Human-Centered Multimodal Fusion for Sexism Detection in Memes with Eye-Tracking, Heart Rate, and EEG Signals

Proceedings of the Fifteenth Language Resources and Evaluation Conference (LREC 2026)

Abstract

The automated detection of sexism in memes is a notoriously challenging task due to multimodal ambiguity, cultural nuance, and the use of humor to provide plausible deniability. As a result, content-only models often fail to capture the complexity of human perception. To address this fundamental limitation, we introduce and validate a human-centered paradigm that augments standard content features with rich physiological data.
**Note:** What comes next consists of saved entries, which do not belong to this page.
Estimates, from a fitted model

# ML-estimated static dielectric constant; ML-estimated formation enthalpy [eV per atom]; ML-estimated band gap [electron-volts]; ML-estimated thermal conductivity [W/(cm K)]; ML-estimated θ_D [K]
Mn$_{0.4}$Mg$_{0.6}$MoO$_{3}$ | 14.3 -2.30 1.24 0.0486 504
Sr(AsO$_{3}$)$_{2}$ [Pa$\bar{3}$] | 9.3 -2.04 4.97 0.069 492
Rb$_{4}$Zn$_{2}$Fe$_{3}$Ge$_{3}$H$_{26}$ | 7.0 -0.11 3.06 0.0098 280
Rb$_{6}$Ca$_{2}$Zn$_{3}$Br$_{16}$ | 7.3 -1.88 5.14 0.00434 149
Sr3MoWO8 | 20.1 -2.82 1.36 0.0172 399
Mn$_{2}$Re$_{3}$O$_{8}$ | 15.0 -1.75 1.30 0.051 396
Sr$_{2}$Ge$_{3}$Sb$_{2}$S$_{2}$ | 21.4 -0.83 0.86 0.0106 229
Na4La3TeI3O8 | 11.2 -2.41 3.51 0.0101 244
Ba$_{2}$Ta$_{4}$SiAg$_{4}$O$_{16}$ | 64 -2.55 3.39 0.0111 337
Rb$_{2}$HfMo$_{3}$O$_{12}$ | 10.4 -2.38 3.48 0.0190 249
Sr$_{3}$DyNb$_{3}$O$_{12}$ | 34.6 -3.29 4.19 0.0105 436
BaAl$_{4}$O$_{7}$ [C2/c] | 9.6 -3.47 6.17 0.0400 511
Y$_{3}$Si$_{2}$Br$_{5}$O$_{6}$ [C2/m] | 8.1 -2.96 5.65 0.0244 254
KSc$_{2}$NbO$_{6}$ | 21.4 -3.32 4.24 0.0346 537
Pr$_{6}$EuIr$_{6}$N$_{2}$O$_{25}$ | 16.1 -2.18 0.78 0.0220 333
Re$_{3}$Ga$_{2}$S$_{8}$ [C2/m] | 12.9 -0.66 0.98 0.0347 252
Os4P2O13 | 15.8 -1.50 0.98 0.097 400
Te0.85Se0.15 | 35.8 -0.04 0.52 0.0129 151
Ba2Mg0.9Zn0.1WO6 | 18.7 -3.00 3.64 0.0357 411
Cs0.06Rb0.94F | 6.4 -2.87 10.02 0.0143 221
Sr4Ga6S13 | 9.7 -1.50 3.70 0.0186 286
ScTlSb$_{2}$Mo$_{2}$O$_{13}$ | 16.2 -2.03 2.95 0.0195 340
Ba$_{2}$HoNbCe$_{0.0153}$Co$_{0.0027}$O$_{6.036}$ | 38.5 -3.43 3.53 0.0293 440
K2MgSnO4 | 8.8 -2.20 4.06 0.0357 411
# Approximate values from a learned model for real and hypothetical materials (not first-principles results)

* amorphous Zr31Y30Ta25Sc14 oxide: ML-r2SCAN+rVV10 (remark: a learned potential made the glass) tensile modulus 122 GPa
* amorphous Zr0.41Hf0.31Al0.28O1.42N0.29: ML-r2SCAN+rVV10 (remark: a learned potential made the glass) tensile modulus 151 GPa
* amorphous TeO2–TiO2–ZrO2 (52 mol% TeO2, 34 mol% TiO2, 14 mol% ZrO2): ML-r2SCAN+rVV10 (remark: a learned potential made the glass) tensile modulus 65 GPa
* amorphous Ni64Ta14Ti10N12 (at.%): ML-DFT-r2SCAN (remark: a learned potential made the glass; the modulus is about 15% above a fully relaxed glass's) tensile modulus 140 GPa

We created a novel resource by recording Eye-Tracking (ET), Heart Rate (HR), and Electroencephalography (EEG) from 16 subjects (8 per experiment) while they viewed 3,984 memes from the EXIST 2025 dataset. Our statistical analysis reveals significant physiological differences in how subjects process sexist versus non-sexist content. Sexist memes were associated with higher cognitive load (evidenced by increased fixation counts and longer reaction times), and with differences in EEG spectral power across the Alpha, Beta, and Gamma frequency bands. This pattern, commonly linked in previous research to increased attentional engagement and cognitive effort during visual processing, suggests that sexist memes may elicit more demanding neural activity compared to non-sexist ones. Building on these findings, we propose a novel multimodal fusion model that integrates these physiological signals with enriched textual-visual features derived from a Vision-Language Model (VLM). Our final model achieves an AUC of 0.794 in binary sexism detection, a statistically significant 3.4% improvement over a powerful VLM-based baseline. The fusion of physiological data proves particularly effective for nuanced and ambiguous cases, boosting the F1-score for the most challenging fine-grained category, *Misogyny and Non-Sexual Violence*, by an unprecedented 26.3%. Our work demonstrates that human physiological responses provide a robust, objective signal of perception that can significantly enhance the accuracy and human-awareness of automated systems for countering online sexism.